Grant was best known for her leadership of Te Arawa Whānau Ora over the past decade, a Māori health and social service provider with te ao Māori approach.
Only weeks before her death, Grant sat down with the Rotorua Daily Post to reflect on her life.
She highlighted how her nursing career had been the "love of her life".
Her training began in Rotorua in 1973, she was registered in 1976 and later did a short stint overseas.
She said it was clear to her from that point on there was nothing as satisfying as serving her "own people", meaning the people of Te Arawa and Tikanga Māori had "totally shaped" her work over the years.

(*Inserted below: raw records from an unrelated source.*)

Cu 0.068 5.496 5.491
Cu 5.608 10.554 5.677
N 1.158 1.129 6.439
N 9.792 4.208 6.385
N 6.581 6.499 6.495
N 9.724 9.676 6.53
N 6.379 1.232 6.596
N 4.351 4.313 6.554
N 0.842 6.728 6.699
N 4.391 9.586 6.731
C 9.07 3.568 7.022
C 1.822 1.808 7.102
C 7.018 2.023 7.147
C 3.662 3.64 7.196
C 7.234 7.177 7.168
C 9.039 9.021 7.195
C 1.617 7.33 7.311
C 3.547 9.042 7.301
B 8.057 2.853 7.973
B 2.721 2.699 8.053
B 8.125 8.1 8.092
B 2.58 8.193 8.188
C 7.384 3.962 8.843
C 8.787 1.797 8.865
C 3.603 1.749 8.958
C 1.785 3.585 8.97
C 9.054 7.203 8.999
C 3.532 7.295 9.042
C 7.192 8.992 9
C 1.667 9.094 9.082
N 9.282 0.927 9.443
N 6.898 4.821 9.447
N 4.261 1.057 9.613
N 1.097 4.24 9.634
N 4.371 6.72 9.593
N 9.741 6.54 9.652
N 6.509 9.646 9.668
N 0.87 9.688 9.674
Cu 5.593 5.662 10.548
Cu 10.275 10.586 10.594
Cu 0.015 5.368 10.766
Cu 5.377 10.761 10.765

Cd in place of one B atom (B7C32CdCu8N32, charge -1), loosely relaxed in r2SCAN:
80
Lattice="10.7711 0 0 0 10.7711 0 0 0 10.7711" pbc="T T T"
Cu 10.725 5.383 0.048
N 4.439 4.26 0.564
N 9.548 9.359 0.873
C 3.697 3.468 0.974
N 6.487 1.126 1.107
N 1.103 6.507 1.111
N 4.249 9.618 1.059
N 9.532 4.423 1.217
N 6.607 6.431 1.222
C 0.626 1.346 1.339
N 10.22 1.349 1.345
C 9.012 8.781 1.719
C 7.143 1.797 1.786
C 1.756 7.174 1.796
C 3.572 8.988 1.757
C 8.896 3.707 1.868
C 7.26 7.027 1.967
Cd 2.483 2.121 2.119
B 7.998 2.735 2.739
B 2.648 8.114 2.702
B 8.22 7.949 2.795
C 3.72 0.972 3.439
N 1.76 3.577 3.614
C 7.029 3.617 3.626
C 1.712 9.046 3.577
C 8.892 1.854 3.707
C 9.203 7.124 3.698
C 3.554 7.234 3.651
C 7.399 8.88 3.754
N 4.465 0.56 4.227
N 1.023 9.715 4.226
N 6.361 4.285 4.295
N 4.222 6.577 4.332
N 9.529 1.203 4.423
C 1.299 4.334 4.363
N 9.905 6.569 4.43
N 6.811 9.509 4.527
Cu 10.736 0.038 5.384
Cu 5.292 5.415 5.42
Cu 0.324 5.472 5.478
Cu 5.667 10.624 5.537
N 6.597 1.211 6.441
N 1.105 1.117 6.501
N 6.489 6.496 6.512
N 9.672 9.655 6.514
N 4.217 4.343 6.591
N 9.886 4.434 6.57
N 1.221 6.663 6.67
N 4.536 9.669 6.716
C 7.245 1.959 7.039
C 9.181 3.703 7.124
C 1.757 1.799 7.172
C 3.549 3.662 7.247
C 7.156 7.168 7.179
C 8.991 8.988 7.173
C 1.867 7.345 7.346
C 3.741 9.108 7.342
B 8.202 2.8 7.953
B 2.641 2.706 8.118
B 8.071 8.083 8.086
B 2.787 8.251 8.245
C 9.005 1.734 8.786
C 7.381 3.763 8.882
C 3.563 1.763 8.996
C 1.697 3.572 9.05
C 8.984 7.178 9.006
C 7.172 9.005 8.998
C 3.749 7.359 9.106
C 1.905 9.168 9.163
N 9.551 0.892 9.362
N 6.795 4.536 9.512
N 4.24 1.067 9.628
N 1.003 4.215 9.72
N 9.661 6.523 9.68
N 4.544 6.74 9.673
N 6.517 9.68 9.672
N 1.215 9.823 9.821
Cu 5.661 5.555 10.634
Cu 10.576 10.683 10.681
Cu 5.378 0.003 10.77

Cd in place of one B atom (B7C32CdCu8N32, charge +1), loosely relaxed in r2SCAN:
80
Lattice="10.7711 0 0 0 10.7711 0 0 0 10.7711" pbc="T T T"
Cu 0.208 0.255 0.261
N 4.417 4.596 0.749
C 3.915 3.573 0.98
N 4.144 9.608 1.041
N 6.385 1.096 1.104
N 9.548 4.235 1.062
N 1.061 6.387 1.084
N 6.622 6.868 1.061
N 9.806 9.852 1.3
C 0.98 1.433 1.446
Cd 3.75 1.55 1.595
C 8.879 3.585 1.75
C 3.507 8.909 1.711
C 7.068 1.759 1.765
C 1.724 7.056 1.758
C 7.284 7.422 1.834
C 9.148 9.175 1.969
N 0.995 2.274 2.289
B 7.976 2.682 2.682
B 2.624 7.992 2.656
B 8.226 8.209 2.827
N 1.053 3.161 3.167
C 1.706 8.933 3.54
C 3.906 0.957 3.625
C 8.875 1.754 3.593
C 7.073 3.598 3.588
C 3.569 7.131 3.579
C 9.134 7.18 3.62
C 7.358 9.03 3.861
C 0.901 3.998 4.002
N 9.542 1.07 4.25
N 9.781 6.431 4.218
N 1.03 9.614 4.191
N 6.433 4.282 4.269
N 4.258 6.506 4.269
N 4.42 0.751 4.647
N 6.725 9.586 4.657
Cu 0.187 5.187 5.184
Cu 10.702 10.742 5.305
Cu 5.368 5.404 5.393
Cu 5.623 10.584 5.872
N 1.064 1.102 6.384
N 9.785 4.225 6.435
N 1.118 6.403 6.395
N 4.253 4.294 6.497
N 6.494 6.506 6.49
N 9.656 9.638 6.495
N 4.335 9.541 6.8
N 6.653 1.041 6.889
C 1.731 1.774 7.051
C 3.569 3.602 7.124
C 1.608 7.143 7.136
C 9.14 3.627 7.186
C 7.142 7.182 7.171
C 8.969 9.006 7.18
C 3.434 8.982 7.266
C 7.306 1.826 7.437
B 2.632 2.672 7.986
B 2.426 8.096 8.096
B 8.05 8.094 8.087
B 8.235 2.834 8.218
C 3.523 1.725 8.894
C 1.711 3.549 8.93
C 7.359 3.866 9.033
C 8.967 7.18 8.997
C 3.417 7.259 8.994
C 1.557 9.045 9.029
C 7.129 9.003 9
C 9.156 1.985 9.193
N 4.163 1.053 9.588
N 1.03 4.193 9.612
N 6.721 4.658 9.588
N 9.65 6.493 9.631
N 4.309 6.784 9.559
N 6.451 9.663 9.665
N 1.053 9.783 9.764
N 9.809 1.313 9.871
Cu 5.596 5.851 10.596
Cu 10.695 5.304 10.732
Cu 5.286 10.748 10.74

Her roles included leading Korowai Aroha Health Centre, Māori health services at the Lakes District Health Board and public health at Tūwharetoa Ki Kawerau Health Services.
Alongside her leadership at Te Arawa Whānau Ora, she was also chairwoman of Healthy Families Rotorua, deputy chair of the national Family Violence Death Review Committee, chairwoman of the New Zealand Institute of Health Management's Lakes branch and long-serving member of the national council and much more.
Just last month, she was awarded a top honour in New Zealand health management.
Grant's mihi was heavily Rotorua based with connections to Ngāti Pikiao hapū Ngāti Hinerangi and Te Takinga at Lake Rotoiti, and Matawahaura, her mountain.
She will lay at Taheke Opatia Marae in Okere Falls. A funeral celebration will take place tomorrow at 11am.